Very observant piece by Wheaton Prof, Timothy Larsen. He first discusses a potential grad student coming from a secular institution. Young man received an F on a paper in which he used the Bible as support of his opinion of traditional marriage. I want to be cautious here. I haven’t seen the paper. There are two thoughts that come to mind though:
1) I cannot leave who I am as a Christian at home. It permeates who I am. I have to be as consistent as possible with that philosophy, lifestyle, world view.
2) However, in an academic setting, sources abound. In a secular degree, care should be taken to exhibit a wide variety of sources.
I did not get the impression this was done with this young man. Larsen concedes the paper was weak, but not F weak.
In another case with this student:
When he asked for a reason why yet another grade was so poor he was told that it was inappropriate to quote C. S. Lewis in work for an English class because he was “a pastor.”
Excuse me? To say that C.S. Lewis is inappropriate to quote is bewildering. Now the quote he used may have been inappropriate for the context. That I could buy.
I will readily admit that living in the deep south (and having been in several grad programs here) skews what I know. While it is obvious that Christianity offends some greatly, there is perhaps more tolerance in this region.
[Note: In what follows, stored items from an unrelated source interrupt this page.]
Estimates, from a fitted model

Columns: ML-estimated ionization energy [eV]; ML-estimated energy gap [eV]; ML-estimated volume modulus [gigapascals]; ML-estimated high-frequency permittivity
CuPrSCl is 5.40, 2.25, 66, 6.3
LaTeBr is 5.72, 1.93, 44.3, 6.9
CoBaSeF (space group No. 129) is 3.96, 1.32, 56, 5.5
Cd$_{6}$Sc$_{2}$Ba$_{3}$P$_{8}$ is 4.11, 1.10, 52, 10.3
BaAg$_{0.1}$Cu$_{0.9}$SeF is 4.36, 2.91, 59, 5.1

However, I have never written a paper for a secular institution with the Bible as my main (or only) source. And even at Christian institutions, should the Bible be used as the main/only source for an English paper (or science or math or . . . )? Again, I don’t know that is what happened, but while my faith may be strengthened getting a secular degree, that is not the purpose of the degree.
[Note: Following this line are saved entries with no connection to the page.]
formula & symmetry & system & functional & result \\
\hline
Zr6Ti3B8TeSe2 & Amm2 & (122) surface & ML-RPBE & NH adsorption energy using the revised PBE functional of Hammer, Hansen and Nørskov -1.46 eV \\
orthorhombic In$_3$Y$_2$Si & Pmm2, orthorhombic & (001) surface plane & an ML model of the study of adsorption in HSE06 (starting from r2SCAN's structures) & adsorption energy E$_{ads}$ of CO calculated with the HSE06 hybrid functional -0.86 eV \\
orthorhombic GaIrSr$_6$ & Amm2, orthorhombic & (011) surface plane & ML-RPBE & CO adsorption energy using the revised PBE functional of Hammer, Hansen and Nørskov -1.45 eV \\
orthorhombic GaZr$_2$Si$_3$ & Pmma, orthorhombic & (103) surface plane & ML-r2SCAN & energy of fluorine adsorption with the regularized-restored SCAN (r²SCAN) functional -2.11 eV \\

A fitted model's guesses for real and hypothetical materials

Calculations on AgGa5Se8 (space group P-42m) with ML-HSE yield a birefringence of 0.02.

* ML MoTe2/Sb (0001) interface: ML-r2SCAN+rVV10 unrelaxed W_sep 0.27 J m-2
* ML arsenene/Pt (100) interface: ML-r2SCAN+rVV10 unrelaxed W_sep 2.29 J m-2
* ML Bi2Se3/IrO2 (110) interface: ML-r2SCAN+rVV10 unrelaxed W_sep 1.09 J m-2
* ML SnSe2/TaN (110) interface: ML-r2SCAN+rVV10 unrelaxed W_sep 5.54 J m-2
* ML PtTe2/PdTe2 interface: ML-r2SCAN+rVV10 unrelaxed W_sep 0.43 J m-2
* monolayer TiS3 on NbN(100): ML-r2SCAN+rVV10 unrelaxed W_sep 2.42 J m-2
* ML WSe2/Nb2CS2 interface: ML-r2SCAN+rVV10 unrelaxed W_sep 0.36 J m-2
* ML GaS/NiSi2 (110) interface: ML-r2SCAN+rVV10 unrelaxed W_sep 0.31 J m-2
* ML WSi2N4/IrO2 (110) interface: ML-r2SCAN+rVV10 unrelaxed W_sep 0.55 J m-2
* monolayer SnS on Re(10-10): ML-r2SCAN+rVV10 unrelaxed W_sep 3.11 J m-2
* ML MoSSe (Se side down)/PdBi2 interface: ML-r2SCAN+rVV10 unrelaxed W_sep 0.35 J m-2
* ML WSSe (Se side down)/NbN (100) interface: ML-r2SCAN+rVV10 unrelaxed W_sep 0.78 J m-2
* ML HfS2/As (01-12) interface: ML-r2SCAN+rVV10 unrelaxed W_sep 0.34 J m-2
* ML SnSe2/HfTe2 interface: ML-r2SCAN+rVV10 unrelaxed W_sep 0.22 J m-2
* ML BiOCl/Tl (10-10) interface: ML-r2SCAN+rVV10 unrelaxed W_sep 0.30 J m-2
* ML SnS/Ir (111) interface: ML-r2SCAN+rVV10 unrelaxed W_sep 1.86 J m-2
* monolayer MoSi2N4 on Al(100): ML-r2SCAN+rVV10 unrelaxed W_sep 0.30 J m-2
* monolayer HfSe2 on ZrC(100): ML-r2SCAN+rVV10 unrelaxed W_sep 0.69 J m-2
* ML WS2/Os (0001) interface: ML-r2SCAN+rVV10 unrelaxed W_sep 1.35 J m-2
* ML BiOCl/W (100) interface: ML-r2SCAN+rVV10 unrelaxed W_sep 1.04 J m-2
* ML PbI2/Ag (111) interface: ML-r2SCAN+rVV10 unrelaxed W_sep 0.40 J m-2
* monolayer HfSe2 on IrTe2: ML-r2SCAN+rVV10 unrelaxed W_sep 0.28 J m-2
* monolayer TiS3 on Fe(100): ML-r2SCAN+rVV10 unrelaxed W_sep 4.22 J m-2
* ML ZrSe2/VSe2 interface: ML-r2SCAN+rVV10 unrelaxed W_sep 0.27 J m-2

Larsen also talks about his own experience at Yale.
I submitted a proposal for a volume on The Idea of a Christian Society by T. S. Eliot (you remember Eliot — for much of the 20th century he was a prominent pastor).
Suggestion soundly defeated with some quite lengthy verbiage. Now this situation carries more weight for an anti-Christian bias. This was not a paper laced with Christian or biblical anecdotes. This was a suggestion involving a writer that is commonly published and read in English classes all over. In the responses, Christianity was lumped in with the Taliban and the Nicene Creed labeled “offensive nonsense.” Well, those are difficult platforms for further discussion.
Larsen asks these questions which I’ve removed from their paragraph form to highlight them:
Nevertheless, scholars ought to be concerned that Christians often report that the academy is a hostile environment.
- Are academics generally glad that such a perception exists? If not, how might it be dispelled?
- If it is based on genuine experiences, what can be done about a climate that tolerates religious discrimination?
- If the two stories presented here are merely assailable, anecdotal evidence, then why not gather information on this issue more systematically?
- Do academic institutions ever try to discover if their Christian students or scholars experience discrimination?
Good questions. Can we generalize the answers? I suspect that we will find people who are not thoughtful academics saying that they were discriminated against solely because of their Christianity. The questions must surround those that are quality students and researchers. If their work is being discarded because of their Christianity or Christian themes (as was apparently Larsen’s case with the T.S. Eliot suggestion), then that’s a real problem that we need to discuss and address.